In the same vein, effective systemic risk regulation relative to life insurers, whether conducted by a single federal agency or a group of federal agencies, will be difficult absent any in-depth regulatory knowledge or understanding of the business at the federal level. Treasury’s experience with life insurers applying for Capital Purchase Program funds bears out this fact. Having the systemic risk regulator rely on the states in this regard is certainly an option, but it will never be as effective as being able to partner with a knowledgeable federal regulatory counterpart.
Even in the current legislative environment, we continue to believe that making a federal insurance
charter available to life insurers on an optional basis is realistic and appropriate. Two issues need to be addressed in this regard, the first being regulatory arbitrage and the second being mandatory federal chartering for an industry that is systemically important.
Concerns over regulatory arbitrage, which have been raised principally by state insurance regulators opposing an optional federal charter, are without merit. The life insurance business is not seeking, nor would this Congress ever consider enacting, a federal insurance regulatory system that is weak in terms of consumer protections and solvency oversight. Indeed, the ACLI has consistently advocated for a federal alternative that is as strong as, if not stronger than, the best state regulatory systems. If anything, a properly constructed optional federal charter would result in the states being challenged to raise their standards to meet those of the federal regime. And it should be kept in mind that regulatory arbitrage can occur today given the fact that insurers have the right to redomesticate, and regulation from state-to-state is anything but uniform. The creation of an additional but strong federal option can only encourage a flight to quality.
As we note above, the life insurance business as a whole is systemically important, although it is
questionable whether any individual life insurer could be similarly categorized. Prior to the financial meltdown, life insurers had made a persuasive case to Congress that the inefficiencies of the state regulatory system, plus the fact that the states have no constitutional authority to bind the U.S. with respect to trade negotiations or global regulatory matters, justified the establishment of a federal functional insurance regulator with the ability to charter companies on an optional basis. Not a single aspect of our pre-crisis rationale in support of an optional federal charter has diminished.

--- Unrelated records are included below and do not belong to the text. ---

Computed values

crystal & symmetry & method & vibrationally corrected PBEsol equilibrium volume at room temperature [Å³/atom] & measured \\
\hline
YbAg2Si2 & I4/mmm & PBEsol, at 300 K with vibrations & 18.23 & - \\
Zr2Ga & I4/mcm & PBEsol, at 300 K with vibrations & 19.89 & volume = 20.39 Å³/atom (diffraction) \\
Sm2TlGe2 & P4/mbm & PBEsol, at 300 K with vibrations & 24.03 & - \\
HoPd5Ge & P4/mmm & PBEsol, at 300 K with vibrations & 16.62 & - \\
BaPd5P3 & Cmcm & PBEsol, at 300 K with vibrations & 17.22 & - \\
BaPd4Ge12 & Im-3 & PBEsol, at 300 K with vibrations & 19.31 & - \\
SmB2C2 & P4/mbm & PBEsol, at 300 K with vibrations & 10.57 & - \\
Li2RhSb & F-43m & PBEsol, at 300 K with vibrations & 15.05 & - \\
MgPd6SnB & F-43m & PBEsol, at 300 K with vibrations & 14.78 & - \\
Li3TbBi2 & P-3m1 & PBEsol, at 300 K with vibrations & 22.48 & volume = 22.48 Å³/atom (200 K, diffraction) \\
Ho3MgC & Pm-3m & PBEsol, at 300 K with vibrations & 23.55 & - \\
Hf5Si3C & P63/mcm & PBEsol, at 300 K with vibrations & 16.30 & - \\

- Mg3Y2Au4, thin film exposing the (10-10) face, about 8 Å thick (on the ordered crystal's own axes), with Ag for the outermost Au: rMGGAC work function Φ 3.31 eV
- La6In2N (space group Fm-3m), (111) surface, 5.8 Å film: GGA-PBEsol work function Φ 2.90 eV
- (010)-oriented Zr2Ti3Ge4 surface (space group P21/c), 10.3 Å film: HSE work function Φ 3.26 eV
- Pd2GeSi (space group P4mm), (110) surface, 19.3 Å film: HSE work function Φ 4.69 eV
- (10-11)-oriented ZrTi6Sb6 surface (space group P6/mmm), 12.9 Å film: optB88-vdW work function Φ 4.01 eV
- (100)-oriented ZrAu2Al2 surface (space group P4/nmm), 6.1 Å film: LDA work function Φ 4.43 eV
- (110)-oriented Ag4CuAl3 surface (space group P2/m), 9.8 Å film: r²SCAN work function Φ 4.56 eV
- Ba2N (space group R-3m), (11-20) surface, 5.9 Å film: LDA work function Φ 2.29 eV
- (11-20)-oriented EuCdPb surface (space group P63mc), 5.0 Å film: GGA-PBEsol work function Φ 3.56 eV
- Ti2V2Mn (space group I4/mmm), (110) surface, 8.5 Å film: r²SCAN work function Φ 4.70 eV
- (010)-oriented Y2CuGe6 surface (space group Amm2), 8.0 Å film: GGA-PBEsol work function Φ 4.11 eV
- (110)-oriented Y4AgAl3 surface (space group P4/mmm), 12.6 Å film: LDA work function Φ 3.20 eV
- (11-20)-oriented LaScSe2 surface (space group R-3m), 15.9 Å film: r2SCAN+D3(BJ)+SOC work function Φ 2.62 eV
- (110)-oriented Co3CuAl4 surface (space group P4/mmm), 10.0 Å film: BEEF-vdW work function Φ 5.00 eV
- (11-20)-oriented ZrCuGa surface (space group P-6m2), 8.3 Å film: LDA (remark: doubtful: the cells may differ in a second way, such as a distortion that only some of them made, so their differences needn't come from the stated change) work function Φ 4.26 eV
- InGa5Te3Se3, neutral Te antisite on the Ga site (site 5 of 5) in a sheet, 36-atom cell: LDA (remark: doubtful) work function Φ 4.58 eV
DFT results

According to HSE12, Pt₃Si (space group Pnma, No. 62) has a density of states within about 0.4 eV of the Fermi level of 0.182 states/eV per atom.
According to r2SCAN0, Ag₂CuPTe₄ (space group I4̄, No. 82) has a theoretical widest gap near the Fermi level of 1.536 eV and a theoretical gap between filled and empty levels of 1.536 eV.
According to DFT (PBEsol), Sr₂Bi₂O₂S₃ (space group C2/m, No. 12) has an energy of formation of -1.59 eV/atom.
According to PBEsol+D3(BJ), a neutral Bi vacancy in In2BiSbTe4 (space group P2/m) (32-atom cell, from the pure elements) (remark: doubtful: it includes the strain energy of another functional's geometry) has a defect formation energy of 1.15 eV.
At the DFT (PBEsol) level, Ra_{Cs} (site 2 of 2) in CsFeF₄ (space group P4/nmm, No. 129) (1 out of 4) (remark: not the ground state; doubtful: the cell's symmetry or starting geometry may have kept it from a lower structure) shows a substitution energy of -3.24 eV.
According to DFT (r2SCAN), the (11-20) surface of ScHf2Zr4 (space group R-3m) (4.8 Å film) has a theoretical band gap of 0.00 eV.
According to r2SCAN+rVV10, the (010) surface of Y3Sc7 (space group C2/m) (4.7 Å film) has a density of states within about 0.2 eV of the Fermi level of 2.760 states/eV per atom.
At the HISS level, the (100) face of SrAs (space group Immm, No. 71) (thickness t = 13.7 Å) shows an ionization energy of 3.18 eV.
At the DFT (r2SCAN) level, Au_{Zn}⁰ (next to 8 Au, 1 Ge and 5 Zn) in Au₅Zn₄Ge (space group P4/mmm, No. 123) (periodic cell with 40 atoms) shows a density of states within about 0.4 eV of the Fermi level of 0.233 states/eV per atom.
According to optB86b-vdW, Fe_{Co} (14-fold site) in Co₅Al₆ (space group C2/m, No. 12) (1 out of 15) (remark: doubtful: it includes the strain energy of another functional's geometry) has a substitution energy of 0.37 eV.
At the hybrid DFT (HSE06) level, the (010) face of BaMgF₄ (space group Cmcm, No. 63) (thickness t = 21.6 Å) shows a mean distance to the nearest neighbour of 2.077 Å, a distance between the film's outermost nuclei of 19.66 Å and a shortest distance between two atoms of 1.922 Å.
At the DFT (LDA) level, Sc₄Co (space group I4/m, No. 87) (remark: without LO-TO splitting) shows a top optical phonon of 250 cm-1.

{"compound": "K₂Ba₂Ni₃TeO₁₂", "space_group": "P3̄m1", "method": "r2SCAN+U", "E_form [eV per atom]": -1.6}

Calculated properties

According to DFT-LDA, the (001) surface of rock-salt GeC in Fm-3m (10.9 Å film) (remark: doubtful: it includes the strain energy of another functional's geometry) has a surface energy σ of 0.99 J/m².

According to r2SCAN meta-GGA, the SnGeSb2Te5(010) surface in Cm (slab thickness = 6.1 Å) (remark: doubtful: it includes the strain energy of another functional's geometry) has a surface energy σ of 0.12 J/m².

With hybrid DFT (HSE06), we obtain for Ga3Al2N2As3 (R3m) a calculated energy gap of 0.00 eV.

Calculations on RuVO4 (Cmmm) (biaxially strained by -0.5% in the (001) plane) with DFT (PBEsol) yield a calculated energy gap of 0.00 eV.

Experimentally, Pb0.5Sr0.5TiO3 (alloy) has an optical gap of 3.55 eV (film). Calculations on SrPbTi2O6 (P4/mmm) (+1% (001) biaxial strain, out-of-plane dimension fixed) with vdW-DF yield a calculated energy gap of 1.89 eV.

Calculations on Pb2ZrTiO6 (lead zirconate titanate 50/50) (P4mm) with PW91 yield a calculated energy gap of 2.41 eV.

With DFT (LDA), we obtain for Sc2GeSiO7 (Cm) a calculated energy gap of 4.39 eV.

Measurements on WTe2 (1T' monolayer, Pmn21) find a band gap of 0.06 eV (monolayer, film, ARPES). Calculations on 2H-tungsten(IV) telluride with rev-vdW-DF2 yield a calculated energy gap of 0.75 eV.

With PBE+D3(BJ), we obtain for K2AgLuCl6 (Fm-3m) (at 4 GPa) a calculated energy gap of 3.60 eV.

With DFT (r2SCAN), we obtain for MoSTe (R3m) a calculated energy gap of 0.45 eV.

Simulation summary

Within DFT-r2SCAN, a Ga atom (bonded to 5 O; 3.24 Å from the defect) at an O vacancy (charge +2; the missing O was bonded to 3 In and 1 Zn; nearest metals Zn at 2.1 Å, In at 2.4 Å, In at 2.7 Å, In at 2.8 Å and Ga at 3.2 Å) in a-InGaZnO (In:Ga:Zn = 4:1:1) (remark: such values missed their lab check; a learned potential made the glass; includes a lasting rearrangement of the glass; the sign means little, as η is near 1) is found to have a NQCC C_Q for Ga-71 of -14.9 MHz and an asymmetry parameter of the nuclear quadrupole interaction of 0.91.

A Ga atom (bonded to 5 O; 3.54 Å from the defect) at an O vacancy (charge +2; the missing O was bonded to 3 Ga; nearest metals Ga at 2.1 Å, Ga at 2.4 Å, Ga at 3.0 Å, Ga at 3.2 Å and Ga at 3.5 Å) in amorphous Ga2O3 was studied in DFT-r2SCAN (remark: such values missed their lab check; a learned potential made the glass; the structure isn't a minimum in HSE06; includes a lasting rearrangement of the glass), where its NQCC C_Q for Ga-71 equals -11.4 MHz and its asymmetry parameter of the nuclear quadrupole interaction equals 0.89.

Within LAK on r²SCAN geometries, a Ga atom (bonded to 6 O; 3.63 Å from the defect) at an O vacancy (charge 0; the missing O was bonded to 1 In and 3 Ga; nearest metals Ga at 1.3 Å, In at 2.2 Å, Ga at 2.4 Å, Ga at 3.0 Å and In at 3.5 Å) in amorphous In-Ga-O with In:Ga = 1:5 (remark: such values missed their lab check; a learned potential made the glass) is found to have a NQCC C_Q for Ga-71 of -10.7 MHz.

A Ga atom (bonded to 6 O; to 5 O without the defect; 3.42 Å from the defect) at interstitial H (charge -1; as a hydroxyl; nearest metals Ga at 2.3 Å, In at 2.4 Å, Ga at 2.4 Å, Ga at 2.6 Å and In at 3.0 Å) in InGaZnO4 in the amorphous state was studied in LAK on r²SCAN geometries (remark: such values missed their lab check; a learned potential made the glass; metals trap two of the electrons, and in HSE06 such forms are almost never as stable as charge +1; includes a lasting rearrangement of the glass), where its NQCC C_Q for Ga-71 equals -18.9 MHz.

Within r²SCAN with semicore states, a Ga atom (bonded to 4 O at 1.82 to 1.89 Å) (the higher in coupling of 2 such) in amorphous In-Ga-Zn oxide (In:Ga:Zn = 1:3:2) (defect-free, quenched sample 2) (remark: such values missed their lab check; a learned potential made the glass) is found to have a NQCC C_Q for Ga-71 of 13.4 MHz.

Within DFT-r2SCAN, a Ga atom (bonded to 4 O; 3.42 Å from the defect) at an O vacancy holding one H (charge +1; as H on metal; the missing O was bonded to 3 In and 1 Ga; nearest metals In at 1.9 Å, In at 2.5 Å, In at 2.6 Å, Ga at 2.7 Å and Zn at 3.0 Å) in amorphous In-Ga-Zn oxide (In:Ga:Zn = 1:2:1) (remark: such values missed their lab check; a learned potential made the glass; includes a lasting rearrangement of the glass; the sign means little, as η is near 1) is found to have a NQCC C_Q for Ga-71 of -11.8 MHz and an asymmetry parameter of the nuclear quadrupole interaction of 0.99.

Within DFT-r2SCAN, a Ga atom (bonded to 5 O at 1.90 to 2.01 Å) in a-InGaZnO (In:Ga:Zn = 4:2:3) (quenched, defect-free, sample ID 1) (remark: such values missed their lab check; a learned potential made the glass) is found to have a NQCC C_Q for Ga-71 of 21.6 MHz and an asymmetry parameter of the nuclear quadrupole interaction of 0.17.

A Ga atom (bonded to 5 O; 3.04 Å from the defect) at an O vacancy holding two H (charge 0; as two H on metals; the missing O was bonded to 1 In and 2 Ga; nearest metals Ga at 2.1 Å, Ga at 2.4 Å, In at 2.5 Å, Ga at 2.9 Å and Ga at 3.3 Å) in a-InGaZnO (In:Ga:Zn = 1:4:1) was studied in DFT-r2SCAN (remark: such values missed their lab check; a learned potential made the glass), where its NQCC C_Q for Ga-71 equals -21.0 MHz and its asymmetry parameter of the nuclear quadrupole interaction equals 0.09.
Simulation summary

orthorhombic silver aluminate, interstitial Ag; a hydrogen-like model (on r2SCAN's band mass) (remark: a hydrogen-like estimate); donor level below the CBM: 0.07 eV; deepest defect transition level, from the nearer of the VBM and CBM: 0.07 eV
Cu1 O6 Ru1 Sr2 (Cm, No. 8); r²SCAN (remark: the magnetic order is undecided); net magnetic moment μ: 0.00 μB per atom
ReAlSi (Cmcm); r²SCAN; net magnetic moment μ: 0.00 μB per atom
Ca23HgSb8(BO3)8 (P3m1), (01-12) surface; r²SCAN; surface energy σ: 0.88 J m⁻²
ordered In0.2Al0.8N (P21, No. 4); r²SCAN; formation energy: -1.30 eV per atom
Ga2 N2 V3 (P-6m2, No. 187); r²SCAN; B_0: 154 GPa
Tl2TiF6 (C2/m); r²SCAN; ρ: 5.98 g/cc; decomposition energy ΔE_d (compound minus competing phases): 24 meV per atom; E_coh: 4.55 eV per atom
Pt3AgSn4 (P63/mmc), (11-20) surface; r2SCAN+rVV10; surface energy σ: 1.27 J m⁻²
Hf9 Mg6 N16 (P-42m, No. 111); HSE; net magnetic moment μ: 0.00 μB per atom
Ag16 B15 Bi1 O32 (P1, No. 1); r2SCANh; cell volume per atom: 14.6 Å³/atom
Be1 Na2 Se4 Si1 (Pc, No. 7); r²SCAN; B_0: 32 GPa
Ba3 Ir4 Zn4 (I-43m, No. 217); r²SCAN; ρ: 9.71 g/cc; E_coh: 4.02 eV per atom; density of states at the Fermi level: 0.045 per eV per atom
Bi3 In7 S18 Sb1 Tl1 (Pm, No. 6), pair: In Tl; PET-MAD, in a cluster expansion on structures that the potential relaxed and DFT didn't; E_ord (MLIP-CE): -3 meV per atom
Ge4 N3 Ti5 (R-3m, No. 166); r²SCAN; B_0: 167 GPa
Ca1 Ni1 Si1 (Pnma, No. 62), (101) surface; RPBE; non-dissociative N2 adsorption energy with the RPBE functional: -0.23 eV
Ac1 As1 S1 (Pnma, No. 62), (100) surface; r²SCAN; surface energy σ: 0.67 J m⁻²
O6 Sr1 Te1 V1 (P312, No. 149); HSE; calculated min. direct gap: 3.06 eV
marcasite-type ruthenium ditelluride (Pnnm, No. 58); r2SCAN+rVV10; calculated VBM–CBM gap: 0.53 eV; vs observed: RuTe2 (Pa-3): band gap 0.39 eV (single crystal, optical absorption)
LTT Nd2NiO4; r2SCAN+U; modulus of rigidity: 52 GPa; Young's modulus: 140 GPa
MoO(OH) (Pnma), neutral Mo vacancy, Mo-rich; r2SCAN+U; defect formation enthalpy ΔH_f: 3.08 eV
Cu1 K1 Te2 Zn1 (I-4m2, No. 119); r²SCAN; ρ: 5.15 g/cc; decomposition energy ΔE_d (compound minus competing phases): 36 meV per atom; E_coh: 2.78 eV per atom; vs observed: Cu1 K1 Te2 Zn1 (tetragonal, I4/mmm): density 5.172 g/cm³ (calculated from X-ray cell)
Bi1 Nb3 O10 (P-1, No. 2); HSE; calculated min. direct gap: 2.86 eV
NaBiO3 (P-1); r2SCAN+rVV10; B_0: 65 GPa
Al4 Cr1 Ga2 O24 Si1 V4 (P1, No. 1); r²SCAN; cell volume per atom: 11.9 Å³/atom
Simulation summary

DFT (PBE) predicts that Nd4PbSrO8 (Amm2, orthorhombic) (remark: doubtful: the run may have ended in a false, metastable or unconverged electronic or spin state) has a largest atomic spin magnetic moment of 2.873 μB.
HSE03 predicts that PbFe2BaO6 (P4/mmm, tetragonal) (-2.4% (001) biaxial strain) has a largest atomic spin magnetic moment of 3.638 μB.
PBE+U gives ScNi6O8 (P-1) a largest atomic spin magnetic moment of 1.730 μB.
PBE+U gives SnEuBaS4 (P2_1/c, monoclinic) a largest atomic spin magnetic moment of 6.740 μB.
DFT-LDA gives γ-nickel orthosilicate a largest atomic spin magnetic moment of 1.531 μB. Experiment gives Ni2SiO4 (Pnma) an ordered moment of 2.08 μB (for Ni, 2 K, neutron powder diffraction).
r2SCAN meta-GGA predicts that MnCdSe2 (Cm, monoclinic) (+2.25% [001] uniaxial strain, lateral dimensions fixed) has a largest atomic spin magnetic moment of 4.258 μB.
PBE+U predicts that AgFe3Ba2O6 (Fmmm, orthorhombic) has a largest atomic spin magnetic moment of 3.700 μB.
DFT (PBE) predicts that Mo2NiP (C2/m) has a largest atomic spin magnetic moment of 0.000 μB.
PBE+U gives NbNiSr2O6 (Fm-3m, cubic) a largest atomic spin magnetic moment of 1.510 μB.
PBE+U predicts that NiMgNaF6 (P-31c, trigonal) has a largest atomic spin magnetic moment of 2.330 μB.
r2SCAN meta-GGA gives CoTl3F6 (I4/mmm, tetragonal) a largest atomic spin magnetic moment of 3.210 μB.
DFT (PBEsol) predicts that magnetite (iron(II,III) oxide) (-0.8% (001) biaxial strain) has a largest atomic spin magnetic moment of 3.342 μB, an elastic strain energy of 0.912 meV per atom and an average of the two in-plane principal stresses (tension taken as positive) of -1.920 GPa. Experimentally, unstrained Fe3O4 (Fd-3m) has an ordered moment of 3.82 μB (single crystal, for Fe, 298 K, A (tetrahedral) site, 1.2% Ti, room temperature uncertain).
DFT (PBEsol) gives CuCrS2 (R3m) (+2% biaxial strain in the (0001) plane) a largest atomic spin magnetic moment of 2.636 μB and an elastic strain energy of 5.601 meV per atom. Measurements on unstrained CuCrS2 (R3m) find an ordered moment of 2.37 μB (for Cr, by neutron diffraction).
HSE06 hybrid DFT predicts that a sheet of MnBi2Te4 has a largest atomic spin magnetic moment of 4.478 μB.
PBE+U predicts that Mn2CoO5 (Amm2, orthorhombic) has a largest atomic spin magnetic moment of 3.520 μB.
DFT (PBE) gives GdLiO2 (I4_1/amd, tetragonal) a largest atomic spin magnetic moment of 6.889 μB.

Consequently, if a federal insurance charter were made available on an optional basis, and assuming it provided for a strong and effective regulatory alternative for those companies doing business in multiple jurisdictions as well as globally, there is no question that life insurers representing a significant portion of the industry would elect the federal option. That, in turn, would mean that the federal functional regulator would have direct jurisdiction over a critical mass of the industry – whether measured by assets or otherwise – and would be able to implement national regulatory policy in a meaningful manner, partner effectively with the new federal systemic risk regulator and effectively represent the U.S. internationally on trade and regulatory matters.
In conclusion, Mr. Secretary, we urge you to include an optional federal charter for life insurers as an integral part of this Administration’s regulatory reform package, and we pledge to work diligently with you and with Congress to see that effective regulatory reform becomes a reality.